Teamable, a 3-year-old startup that earlier this month said it brought in $5 million in its first fundraising round, uses technology to make employee referrals more inclusive. With their permission, Teamable's software mines employees' LinkedIn, Facebook, Twitter and other accounts, hunting for potential hires, and emails candidates who might be a good fit. The service is based on the idea that in-house referrals tend to lead to successful hires, but if a company already is full of white men, those employees are likely to refer more white men. Teamable attempts to bring forward candidates that might otherwise have been overlooked.


Software company Medallia says in the six months since it started using Teamable, the company has seen 700 referrals and made 63 hires - 23 percent of which were women or underrepresented minorities.

"Teamable became a great way to look at how we scale our employee referral program," said Mike Podobnik, Medallia's head of talent acquisition, "and quite frankly actually do something about hiring diverse candidates, which is a huge challenge."

Other Silicon Valley tech companies, including Facebook and Airbnb, use Jopwell - a recruiting platform that serves African-American, Latino and Native American job candidates. The 2-year-old startup is benefiting from the recent push in Silicon Valley to make diversity a priority, said co-founder and president Ryan Williams.

"That has been a major positive piece of momentum for our business," he said. "It was right around when we launched that companies were starting to disclose diversity numbers."

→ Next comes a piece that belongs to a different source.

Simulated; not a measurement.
{"formula": "DyCrTeO6", "space_group": "P-31c", "property": "lattice thermal conductivity", "of": {"temperature_K": 300}, "method": {"name": "the phonons' Boltzmann equation with three-phonon, four-phonon and isotope scattering but none by spins, and wave-like tunnelling between branches, on forces from r²SCAN+U", "program": "Our DFT code, phono3py 4.13 and FourPhonon 1.3, with our own scripts for the force constants", "known_error": "In our test of r²SCAN near 300 K on 44 crystals that are bonded in three dimensions, it lay typically 13% above single crystals' measured values and 50% above polycrystals', and one in ten was off by a factor of 2. None of those was a metal or a magnet, or held hydrogen."}, "notes": ["The conductivity is a mean over directions, for the perfect lattice as it is at 0 K, whether or not that survives to this temperature.", "The force constants were fitted to the forces in 40 randomly displaced supercells, with Born charges found by perturbation theory in our DFT code with PBEsol+U, on the crystal as relaxed in that, with a U of 2.8 eV on Cr.", "The strongest bonds set the cubic forces' share, which says little of a loosely held atom.", "The carriers' medians are weighted by the heat that each mode carries, and that of the free path needn't be the product of the other two. These medians follow whichever modes still carry the heat, so more scattering can raise them.", "Branches are counted from the lowest at each wavevector.", "The phonons' mesh has 405 wavevectors, and a listed mode's share of the heat is that of all its equivalent wavevectors together. The modes nearest Γ also stand for the longer waves that the mesh misses, so their shares, and those of the lowest frequencies, depend on the mesh.", "Tunnelling between branches is in the conductivity, and is left out of the shares of the heat and of the medians.", "The crystal is taken as perfectly ordered, and any mixing of its elements on one kind of site, as in a solid solution, would usually lower the conductivity, and greatly if their masses differ widely.", "The 4f levels of Dy, which scatter phonons and hold heat in a real crystal, are left out.", "The heat capacity and the diffusivity too are the vibrations' alone.", "Wavevectors q are in the reciprocal axes of the conventional cell.", "Our tests of these vibrations against measurement had no crystal with a partly filled 4f shell in the core.", "The values leave out spin–orbit coupling.", "The remaining notes are on the crystal's structure and ground state.", "Dy is calculated as trivalent, with its 4f electrons held in the core, so their moment and levels are left out. Its PAW file is pslibrary's, regenerated with an added f projector that was set by agreement with VASP.", "In our tests on oxides, the gap in r²SCAN with a U missed measured ones by 0.5 eV on average, and was about as often too wide as too narrow.", "The ground state's values with spin–orbit coupling are our DFT code's without it, plus the changes that VASP finds in r²SCAN+U, since our DFT code can't add it with our PAW files that hold 4f electrons in the core.", "r²SCAN+U can choose the wrong magnetic order, or give one to a crystal that really has none."], "caution": "The crystal's structure or ground state is in some doubt; see the notes after the results.", "structure": {"cell": {"a": 5.119, "c": 9.716}, "sites": [["Dy", "2b", 0, 0, 0], ["Cr", "2c", "1/3", "2/3", 0.25], ["Te", "2d", "2/3", "1/3", 0.25], ["O", "12i", 0.009, 0.3653, 0.6401]], "relaxed_in": "r²SCAN+U (U = 1 eV on Cr)", "starting_structure": "a calculated one from the Materials Project"}, "values": {"conductivity_W_per_m_K": 12, "conductivity_by_axis_W_per_m_K": {"a": 12, "b": 12, "c": 10}, "isotopically_pure_conductivity_W_per_m_K": 12, "conductivity_in_100_nm_grains_W_per_m_K": 7.1, "conductivity_by_axis_within_one_100_nm_grain_W_per_m_K": {"a": 7.7, "b": 7.7, "c": 6.1}, "frequency_below_which_heat_is_carried_in_100_nm_grains_cm-1": {"50%": 91, "90%": 322}, "percent_of_heat_by_the_lowest_three_branches_in_100_nm_grains": 51, "lattice_thermal_diffusivity_mm2_per_s": 4.7, "isochoric_heat_capacity_MJ_per_m3_K": 2.47, "heat_carriers": {"median_free_path_nm": 57, "median_speed_km_per_s": 2.9, "median_lifetime_ps": 17, "percent_of_heat_capacity_that_carries_half_the_heat": 1.3}, "frequency_below_which_heat_is_carried_cm-1": {"50%": 71, "90%": 238}, "percent_of_heat_by_frequency_cm-1": {"0 to 50": 22, "50 to 100": 49, "100 to 150": 12, "150 to 200": 5, "200 to 250": 2, "250 to 300": 2, "300 to 350": 4, "over 350": 3}, "percent_of_heat_by_branch": {"1": 21, "2": 18, "3": 25, "4": 6, "5": 6, "6": 2, "7 to 54": 21}, "modes_that_carry_the_most_heat": [{"branch": 3, "at": "q = (1/9, 0, 0)", "equivalent_wavevectors": 6, "frequency_cm-1": 56, "speed_km_per_s": 6.4, "lifetime_ps": 38, "percent_of_heat": 7.3}, {"branch": 3, "at": "q = (1/9, 0, 1/5)", "equivalent_wavevectors": 12, "frequency_cm-1": 69, "speed_km_per_s": 6.0, "lifetime_ps": 20, "percent_of_heat": 5.7}, {"branch": 1, "at": "q = (1/9, 0, 1/5)", "equivalent_wavevectors": 12, "frequency_cm-1": 35, "speed_km_per_s": 3.1, "lifetime_ps": 72, "percent_of_heat": 5.3}, {"branch": 3, "at": "q = (0, 0, 1/5)", "equivalent_wavevectors": 2, "frequency_cm-1": 38, "speed_km_per_s": 5.4, "lifetime_ps": 100, "percent_of_heat": 4.2}, {"branch": 2, "at": "q = (1/9, 0, 1/5)", "equivalent_wavevectors": 12, "frequency_cm-1": 38, "speed_km_per_s": 3.7, "lifetime_ps": 32, "percent_of_heat": 3.3}, {"branch": 1, "at": "q = (1/9, 0, 0)", "equivalent_wavevectors": 6, "frequency_cm-1": 26, "speed_km_per_s": 3.0, "lifetime_ps": 60, "percent_of_heat": 2.5}, {"branch": 5, "at": "q = (1/9, 0, 2/5)", "equivalent_wavevectors": 12, "frequency_cm-1": 92, "speed_km_per_s": 5.1, "lifetime_ps": 12, "percent_of_heat": 1.9}, {"branch": 2, "at": "q = (1/9, 0, 0)", "equivalent_wavevectors": 6, "frequency_cm-1": 34, "speed_km_per_s": 4.0, "lifetime_ps": 24, "percent_of_heat": 1.8}], "heat_capacity_weighted_anharmonic_linewidth_percent_of_frequency": 0.77, "cubic_forces_at_classical_thermal_displacements_percent_of_harmonic": 13, "four_phonon_percent_of_heat_carrying_phonons_scattering": 4, "tunnelling_percent_of_conductivity": 3}, "ground_state": {"method": "r²SCAN+U", "program": "our DFT code", "energy_above_hull_meV_per_atom": 0, "magnetic_order_without_4f_moments": "antiferromagnetic"}, "notes_on_the_results": {"notes": ["The forces are those of the antiferromagnetic state that was calculated, at 0 K. Its spins then have less symmetry than the crystal, so the fit averages the force constants over their domains, and misses the harmonic forces by 0.9%. Heat that the spins carry is left out, and so is their scattering of phonons. That scattering would lower the lattice's part, above all where the spins are disordered. In our test at 300 K, MnF₂, MnO and MnTe, and NiO and Fe₂O₃ with a U, came out at 0.7 to 1.4 times their measured conductivities, but Cr₂O₃ at 3.4 times.", "The conductivity would be 4% higher without four-phonon scattering, and 1% higher in the relaxation-time approximation.", "Our own correction for the longest sound waves, which phono3py's mesh samples poorly, gives 13% of the conductivity.", "The grains' walls are taken to scatter every phonon. The conductivity in grains includes 0.30 W/(m K) of tunnelling, which was calculated again with the walls' scattering added to the modes' widths. The values by axis within one grain include tunnelling.", "By the fitted force constants, the lowest optical mode at Γ is 106 cm⁻¹, moving the atoms mostly perpendicular to c, with 99% of its kinetic energy on Dy; and the lowest mode of the waves that double the cell, at M, is 55 cm⁻¹, moving the atoms mostly perpendicular to c, with 65% of its kinetic energy on Dy, 19% on Te and 10% on O. A mode can be low because its atoms are heavy, so these shares needn't show which atom is held most loosely.", "A separate calculation of its harmonic spectrum, by frozen waves, found no imaginary mode at its own wavevectors.", "The remaining notes are on the crystal's structure and ground state.", "Learned potentials relaxed some other structures of this formula and put them higher, and DFT didn't calculate them, so one may still be lower."]}, "run_times": {"this_property": ["Drawing of randomly displaced supercells: 2 s on 4 vCPUs (AMD EPYC).", "Our DFT code, r²SCAN+U single point, 44 runs (spin-polarised): from 32 s (108 atoms, 3 k-points) to 2.8 min (180 atoms, 4 k-points) on 16 vCPUs, summing to 46 min.", "Our DFT code, PBEsol+U single point (36 atoms, 24 k-points, spin-polarised): 56 s on 4 vCPUs (AMD EPYC).", "Our DFT code, PBEsol+U single point (36 atoms, 90 k-points, spin-polarised): 70 s on 16 vCPUs (Intel Xeon).", "Our DFT code, PBEsol+U relaxation (36 atoms, 24 k-points, spin-polarised, 5 steps): 79 s on 16 vCPUs (AMD EPYC).", "Our DFT code, PBEsol+U single point with band energies, 2 runs (36 atoms, 90 k-points, spin-polarised): 45 s (bands at 10 k-points) and 71 s (bands at 47 k-points) on 16 vCPUs (AMD EPYC).", "Our DFT code, PBEsol+U DFPT permittivity and Born charges with their ground state (36 atoms, 45 k-points, 96-point k-mesh for the field's response in a reduced basis, spin-polarised): 11 min on 16 vCPUs (AMD EPYC).", "phono3py and FourPhonon, phonon Boltzmann transport with three-phonon scattering and randomly sampled four-phonon processes, after a fit of force constants to given forces (18 atoms, 405 three-phonon q-points): 3.1 min on 16 vCPUs (AMD EPYC).", "Together these used 17 vCPU-hours."]}}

San Francisco-based Blendoor offers a similar service. The startup has a database of more than 10,000 job candidates - 68 percent of whom are women - and it offers their profiles to prospective employers without names or photos, removing the potential for unconscious bias.

PayScale, a startup that analyzes employee compensation data, last year introduced a new tool that makes it easy for employers to root out gender wage gaps in their company. Not only can employers see whether women are making less money than men with the same job titles, they also can see whether women hold disproportionately fewer high-paying titles.

PayScale's leadership team decided to add that feature after seeing tech companies struggling to analyze inequities in compensation. It can be difficult to spot real discrepancies in salary data - because of the need to control for legitimate differences such as years of experience and education - and many companies turn to expensive consultants to get those metrics, said Lydia Frank, vice president of content strategy at PayScale.

But none of these services alone can make Silicon Valley a more inclusive environment, Kim cautioned.

"I don't think a problem this big can be solved by a single-point solution," he said. "I think it's a good complement to other ways of solving the diversity gap, but we can't rely on it solely."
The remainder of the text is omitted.